Among those “assistant coaches” is former Carson High coach Tim McCarthy, who Chalk hesitates to call just an assistant coach. “How could you ask for a better coach to come out and help you?” Chalk said.

The Bulldogs used to practice at Carson High and while the high school was gracious, it became clear the club was becoming to big for the small confines of the Senators’ upstairs wrestling room.

“It was a little bit tight for us,” Chalk said. “When we got over a 100 kids we knew that we had to do something to give these kids a place to wrestle.”

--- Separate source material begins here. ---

2.493, 11.557], [-3.382, 5.829, 11.557], [-4.826, 1.659, 11.557], [-2.889, -2.502, 9.301], [-5.779, 0.834, 9.301], [-1.445, 1.668, 9.301], [-0.952, -0.824, 9.27], [-3.841, 2.512, 9.27], [-5.286, -1.659, 9.27], [-4.826, -4.18, 9.27], [-1.937, 4.161, 9.27], [-3.382, -0.01, 9.27], [-2.889, 3.336, 7.092], [-4.334, -0.834, 7.092], [0.0, 0.0, 7.092], [-6.731, 0.01, 7.0], [-2.397, 0.844, 7.0], [-5.286, 4.18, 7.0], [-4.826, 1.659, 7.0], [-0.493, 2.493, 7.0], [-1.937, -1.678, 7.0]]}, "structure_after_dft": {"cell_A": [[-1.445, 7.507, 0.0], [-5.779, -5.004, 0.0], [0.0, 0.0, 33.235]], "symbols": ["Mo", "N", "Si", "N", "N", "Si", "N", "Mo", "N", "Si", "N", "N", "Si", "N", "Mo", "N", "Si", "N", "N", "Si", "N", "Mo", "N", "Si", "N", "N", "Si", "N", "Mo", "N", "Si", "N", "N", "Si", "N", "Mo", "N", "Si", "N", "N", "Si", "N", "Mo", "N", "Si", "N", "N", "Si", "N", "Mo", "Mo", "Mo", "Si", "Si", "Si", "Si", "Si", "Si", "Mo", "Mo", "Mo", "Si", "Si", "Si", "Si", "Si", "Si", "Mo", "Mo", "Mo", "Si", "Si", "Si", "Si", "Si", "Si", "Mo", "Mo", "Mo", "Si", "Si", "Si", "Si", "Si", "Si", "Mo", "Mo", "Mo", "Si", "Si", "Si", "Si", "Si", "Si"], "positions_A": [[-9.605, -1.609, 22.859], [-9.603, 0.059, 24.104], [-9.604, 0.06, 25.839], [-8.159, -0.774, 26.335], [-9.602, 0.058, 21.612], [-9.605, 0.058, 19.876], [-8.161, -0.779, 19.373], [-11.047, 0.894, 22.859], [-11.049, 2.562, 24.104], [-11.048, 2.562, 25.839], [-9.604, 1.728, 26.336], [-11.05, 2.561, 21.614], [-11.048, 2.563, 19.88], [-9.604, 1.728, 19.392], [-8.159, 0.893, 22.858], [-8.159, 2.561, 24.105], [-8.159, 2.562, 25.839], [-6.714, 1.728, 26.335], [-8.159, 2.561, 21.617], [-8.161, 2.563, 19.885], [-6.719, 1.732, 19.378], [-9.604, 3.396, 22.859], [-9.604, 5.065, 24.104], [-9.604, 5.064, 25.839], [-8.159, 4.23, 26.336], [-9.605, 5.066, 21.615], [-9.604, 5.062, 19.882], [-8.158, 4.23, 19.402], [-5.271, 0.893, 22.858], [-5.27, 2.561, 24.104], [-5.27, 2.562, 25.839], [-3.825, 1.728, 26.336], [-5.273, 2.56, 21.614], [-5.272, 2.562, 19.88], [-3.826, 1.729, 19.391], [-6.715, 3.396, 22.86], [-6.714, 5.065, 24.105], [-6.714, 5.064, 25.839], [-5.27, 4.23, 26.335], [-6.713, 5.066, 21.617], [-6.714, 5.063, 19.884], [-5.272, 4.228, 19.394], [-8.159, 5.899, 22.858], [-8.159, 7.566, 24.103], [-8.159, 7.566, 25.838], [-6.715, 6.733, 26.335], [-8.159, 7.566, 21.605], [-8.159, 7.566, 19.869], [-6.71, 6.73, 19.376], [0.005, -0.006, 15.886], [-2.887, 3.343, 15.878], [-4.342, -0.835, 15.883], [-5.28, 4.183, 15.951], [-6.731, 0.01, 15.922], [-2.392, 0.85, 15.952], [-3.393, 5.833, 15.941], [-4.823, 1.654, 15.939], [-0.496, 2.484, 15.94], [-5.779, 0.834, 13.666], [-1.445, 1.668, 13.666], [-2.889, -2.502, 13.666], [-3.841, 2.512, 13.692], [-5.286, -1.659, 13.692], [-0.952, -0.824, 13.692], [-1.937, 4.161, 13.692], [-3.382, -0.01, 13.692], [-4.826, -4.18, 13.692], [-4.334, -0.834, 11.405], [0.0, 0.0, 11.405], [-2.889, 3.336, 11.405], [-2.397, 0.844, 11.4], [-5.286, 4.18, 11.4], [-6.731, 0.01, 11.4], [-0.493, 2.493, 11.4], [-3.382, 5.829, 11.4], [-4.826, 1.659, 11.4], [-2.889, -2.502, 9.141], [-5.779, 0.834, 9.141], [-1.445, 1.668, 9.141], [-0.952, -0.824, 9.109], [-3.841, 2.512, 9.109], [-5.286, -1.659, 9.109], [-4.826, -4.18, 9.109], [-1.937, 4.161, 9.109], [-3.382, -0.01, 9.109], [-2.889, 3.336, 6.928], [-4.334, -0.834, 6.928], [0.0, 0.0, 6.928], [-6.731, 0.01, 6.855], [-2.397, 0.844, 6.855], [-5.286, 4.18, 6.855], [-4.826, 1.659, 6.855], [-0.493, 2.493, 6.855], [-1.937, -1.678, 6.855]]}}], "run_times": ["starting structure from the learned potential PET-MAD, 2 runs (85 to 94 atoms): 60 to 65 s each on 16 vCPUs (AMD EPYC).", "r²SCAN+rVV10 relaxation in our DFT code, 2 runs (85 to 94 atoms): 314 to 904 s each on 16 vCPUs (AMD EPYC, Intel Xeon).", "r²SCAN+rVV10 single point in our DFT code, 2 runs (85 to 94 atoms): 103 to 114 s each on 60 vCPUs (AMD EPYC).", "r²SCAN+rVV10 single points on the whole and its two parts in our DFT code, 2 runs (85 to 94 atoms): 134 to 291 s each on 16 vCPUs (AMD EPYC, Intel Xeon)."]}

So one of the club’s volunteers, Bob McDonald, stepped forward and bought the portion of the building that the club now uses. There were many donations and free labor, including a large donation from Manoukian Construction. Another one of the club’s volunteers, Eddie Brown, was instrumental in the development of the facility in which the Bulldogs moved into this month.

“It lets us practice when we want, however long we want,” said Chalk about the new facility. “It opens it up.”

Chalk was watching two wrestlers work out when one ended up in a painful position. “That looked like it hurt,” Chalk said. But after reaching for the top of his head, the wrestler kept going.

Ricky McDonald, a Fremont Elementary fifth grader, is one of the Bulldogs’ top wrestlers. Last year, McDonald won state titles in freestyle and Greco-Roman and placed sixth at the USA Western Regionals in Greco-Roman. He said his goal is to place in nationals and to wrestle in high school.

“They work us hard,” McDonald said. “Not too hard, but hard enough.”

One of the most enthusiastic wrestlers in the club is Riley Hutchinson, a Mark Twain Elmentary second grader. “I like everything about wrestling,” he said. “I think this is the greatest club.”

Hutchinson explained why he was with the Bulldogs on Monday night instead of taking it easy during his Christmas break. “Because I want to be really good and to know what I’m doing on the mat,” he said.